There's kind of no upside, and lots of downsides, both in building it,
and trying to use it:)

This would cause it to be a pure analysis again. It would make it
relatively fragile of course -- it would be easily invalidated. But given
how fast it is to compute, for several of the use cases it seems like it
would be sufficient (NewGVN seems like it could tolerate computing this
each time, etc.

Anyways, I'm sure you've looked at something like this, and I'm curious
what goes wrong with it.

The main user at the moment is NewGVN, which uses it to do the
equivalent of GVN's propagateEquality. I'd be happy to make it a utility
called from NewGVN instead of an analysis. A number of folks online and off
asked me to make it usable for others, so i did that :slight_smile: Some folks want to
use it to cleanup existing passes (EarlyCSE, etc), some want to use it in
new passes.

So, this definitely sounds useful, but I think that while it mutates the
IR itself, I think it should just be a utility routine that passes call at
their start to put the IR into the form they need.
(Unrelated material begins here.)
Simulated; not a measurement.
{"formula": "Ta2NiS5", "space_group": "Cmcm", "property": "relaxed structure and ground state", "method": {"name": "revPBE+D3", "program": "dft", "in_general": "The crystal is relaxed with density functional theory in a plane-wave PAW code, using revPBE+D3, with spin. That is revPBE, a GGA functional, with the D3(BJ) correction for dispersion forces. DFT starts from a learned potential's guess (PET-MAD or PET-OMat) where that lies near the starting structure, and from the starting structure too where the guess goes far. A few collinear magnetic orders are tried wherever a moment survives, and the relaxation keeps the starting symmetry unless such an order lowers it. All this is at 0 K, for perfectly ordered crystals, without zero-point energy, spin–orbit coupling or a Hubbard U."}, "values": {"volume_Å3_per_atom": 18.2, "density_g_per_cm3": 6.63, "formation_energy_eV_per_atom": -0.96, "band_gap_eV": 0.0, "magnetic_order": "none"}, "structure": {"cell": {"a": 3.35, "b": 11.631, "c": 14.945}, "sites": [["Ni", "4c", 0, 0.1992, 0.25], ["Ta", "8f", 0, 0.2779, 0.607], ["S", "4c", 0, 0.8274, 0.25], ["S", "8f", 0, 0.0769, 0.1373], ["S", "8f", 0, 0.3608, 0.0489]], "relaxed_in": "revPBE+D3", "starting_structure": "a calculated one from the Materials Project", "before_relaxation": {"space_group": "Cmcm", "cell": {"a": 3.43, "b": 12.67, "c": 15.162}, "sites": [["Ni", "4c", 0, 0.1992, 0.25], ["Ta", "8f", 0, 0.2782, 0.609], ["S", "4c", 0, 0.8138, 0.25], ["S", "8f", 0, 0.0904, 0.1361], ["S", "8f", 0, 0.3467, 0.0501]]}}, "notes_on_the_results": {"notes": ["Relaxed Ta₂NiS₅: space group Cmcm, 16 atoms in the primitive cell, 18.20 Å³ per atom, 6.63 g/cm³", "Neighbours: Ni has 4 S (2 at 2.20 and 2 at 2.24 Å) and 4 Ta at 2.73 Å [NiS₄ tetrahedron, angles 97 to 115°]. Ta has 6 S at 2.42 to 2.52 Å and 2 Ni at 2.73 Å [TaS₆ octahedron, angles 85 to 101°]. S1 has 2 Ni at 2.24 Å and 2 Ta at 2.46 Å. S2 has 1 Ni at 2.20 Å and 2 Ta at 2.42 Å. S3 has 3 Ta (2 at 2.48 and 1 at 2.52 Å). The shortest Ni–Ni distance is 3.35 Å and Ta–Ta 3.35 Å.", "The strongest bonds, judged by their lengths, form layers, and the shortest contact between those is S–S at 3.30 Å.", "Formation energy: −0.960 eV per atom, from ferromagnetic fcc Ni (space group Fm-3m), bcc Ta (space group Im-3m) and orthorhombic S₈ (space group Fddd).", "Magnetism: no moments. No lower state came from starting with parallel or opposed spins.", "Band gap (revPBE+D3): none, as the valence and conduction bands overlap, by at least 0.12 eV. The density of states at the Fermi level, averaged over about 0.1 eV, is 0.19 per eV per atom."]}, "run_times": {"this_calculation": ["revPBE+D3 single point, 3 runs (16 atoms): from 12 s (40 k-points, spin-polarised) to 16 s (160 k-points, light settings) on 4 vCPUs (AMD EPYC), summing to 43 s.", "revPBE+D3 single point, 8 runs (spin-polarised, light settings): from 10 s (16 atoms, 225 k-points) to 24 s (32 atoms, 80 k-points) on 16 vCPUs, summing to 2.1 min.", "revPBE+D3 relaxation, 3 runs (16 atoms): from 10 s (300 k-points, 4 steps) to 21 s (225 k-points, 9 steps) on 16 vCPUs, summing to 42 s.", "revPBE+D3 single point with band energies, 3 runs (16 atoms, 225 k-points): from 7 s (bands at 40 k-points) to 26 s (bands at 504 k-points) on 16 vCPUs (AMD EPYC), summing to 43 s.", "revPBE+D3 single point with band energies (16 atoms, 225 k-points, bands at 17 k-points): 12 s on 4 vCPUs (AMD EPYC).", "s-dftd3, D3 dispersion energies at several volumes (16 atoms): 1 s on 4 vCPUs (AMD EPYC).", "Together these used 60 vCPU-minutes."]}}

It'll be a bit tricky if
you want analysis passes to observe this form -- you may not be able to use
the caching infrastructure of the new PM at all for such analyses and may
need to express them as stand alone utilities as well.

Yeah, i'm just going to make it a utility

I don't have much content to add to the discussion, but since I originally
asked you to bring the discussion to llvm-dev: making it a utility SGTM.

-- Sean Silva